[2016-6] Effects of Recent Changes in External Conditions on the Korean Economy

구분
등록일
2016.07.07
조회수
8894
키워드
TVP-VAR Accuracy Relationships Economic Economy Korean
담당부서
Research Department

   Volatility in external conditions has increased since the global financial crisis, and it is estimated that this has brought about changes in the previously stable relationships among economic variables. In this regard, this paper examines how the effects of major external variables, such as major countries’growth rates, international oil prices and the global trade volume, on the Korean economy have changed over time, in order to enhance the accuracy of economic analyses and improve the predictability of economic forecasts. First, rolling regression analyses and rolling Granger causality tests are conducted to examine changes in the relationships between major external and domestic variables and changes in the degree of their contributions to forecasts. In addition, a TVP-VAR model that internalizes changes in the relationships among economic variables is developed, in an attempt to analyze the effects of external shocks on the Korean economy and to assess the predictability of economic forecasts.

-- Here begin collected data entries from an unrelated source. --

compound	space group	method	result	measured
YNiPtSnSi	P4/nmm	DFT (r2SCAN)	calculated density 8.99 g/cm^3; cohesion energy 5.33 eV atom⁻¹; total density of states (TDOS) at EF 0.534 per eV per atom	-
Cu2O	Pn-3m	r2SCAN+rVV10	calculated density 6.28 g/cm^3; cohesion energy 4.19 eV atom⁻¹	density 6.14 g/cm³ (cuprite, from specific gravity), cohesive energy 3.77 eV per atom (heats of formation)
Mg3V2O8	R-3m	DFT (r2SCAN)	calculated density 3.53 g/cm^3; ΔE vs. competing phases 19 meV atom⁻¹; cohesion energy 5.68 eV atom⁻¹	Mg3V2O8 (orthorhombic, Cmce): density 3.473 g/cm³ (calculated from X-ray cell)
LiReO₄	F-43m	DFT-PBE	calculated density 2.75 g/cm^3; ΔE vs. competing phases -193 meV atom⁻¹; cohesion energy 5.59 eV atom⁻¹	LiReO4 (P-1): density 4.81 g/cm³
CoMnS₂	Pmc2₁	r2SCAN+rVV10	calculated density 3.82 g/cm^3; ΔE vs. competing phases 26 meV atom⁻¹; cohesion energy 4.42 eV atom⁻¹	-
In₂ZrF₆	P-3m1	DFT-PBE	calculated density 3.24 g/cm^3; cohesion energy 4.83 eV atom⁻¹	-
FeOCl	Pmmn	r2SCAN+rVV10	calculated density 3.68 g/cm^3; ΔE vs. competing phases 7 meV atom⁻¹; cohesion energy 4.50 eV atom⁻¹	density 3.606 g/cm³ (single crystal, X-ray density)
Mg₃Si₂O₅(OH)₄	P31m	r2SCAN+D3	calculated density 2.63 g/cm^3; ΔE vs. competing phases -11 meV atom⁻¹	density 2.55 g/cm³ (lizardite)
La₂AlGe₂	Cmcm	DFT (r2SCAN)	calculated density 5.93 g/cm^3; ΔE vs. competing phases 54 meV atom⁻¹; cohesion energy 4.65 eV atom⁻¹; total density of states (TDOS) at EF 0.43 per eV per atom	-
rock-salt CoO	-	r2SCAN+U	calculated density 6.43 g/cm^3; ΔE vs. competing phases -86 meV atom⁻¹	density 6.438 g/cm³ (298 K)
ReFe₃Si₂	P-3m1	DFT (r2SCAN)	calculated density 9.59 g/cm^3; cohesion energy 5.32 eV atom⁻¹; total density of states (TDOS) at EF 0.585 per eV per atom	-
MnH₂	P-3m1	r2SCAN+rVV10	calculated density 3.80 g/cm^3; cohesion energy 2.70 eV atom⁻¹; total density of states (TDOS) at EF 0.179 per eV per atom	-
YbHf₂O₄S	Cmcm	DFT (r2SCAN)	calculated density 9.48 g/cm^3; ΔE vs. competing phases 88 meV atom⁻¹; cohesion energy 7.01 eV atom⁻¹	-
TaMn₄Fe₃	P-3m1	DFT (r2SCAN)	calculated density 8.76 g/cm^3; cohesion energy 4.30 eV atom⁻¹; total density of states (TDOS) at EF 0.75 per eV per atom	-
LuY₃H₆	F-43m	DFT (r2SCAN)	calculated density 5.45 g/cm^3; ΔE vs. competing phases 61 meV atom⁻¹; cohesion energy 3.73 eV atom⁻¹; total density of states (TDOS) at EF 0.27 per eV per atom	-
CoRuO₄	I4₁md	r2SCAN+U	calculated density 6.46 g/cm^3; ΔE vs. competing phases 35 meV atom⁻¹; total density of states (TDOS) at EF 0.41 per eV per atom	-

Simulation summary

With HSE, we obtain for ordered BaN₃Br₀.₅Cl₀.₅ (Pm) a calculated band gap of 5.36 eV.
At the PBEsol level, AgGeSiP₃ (space group P1, no. 1) shows an average volume per atom of 19.8 Å³ per atom.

   According to the results of the analyses, the effects of shocks from the US growth rate on Korea’s real economy have steadily decreased, while the impacts of China’s growth rate have continuously increased. Meanwhile, the effects of the euro region’s growth rate declined significantly right after the financial crisis but have recently grown somewhat, while the effects of Japan’s growth rate have remained weak. Rises in international oil prices caused the domestic economic growth rate to decline, but this effect has weakened since the global financial crisis. Finally, growth in the global trade volume has affected Korea’s exports but not heavily affected its GDP.
 

   The TVP-VAR model, which was developed to reflect changes in the effects of external variables, is seen to have been relatively superior in forecasting the GDP growth rate amid the heightened volatility of variables since the global financial crisis. In future economic forecasting, the TVP-VAR model is expected to serve as a reference model that can supplement the current forecast system, which is based on a structure model.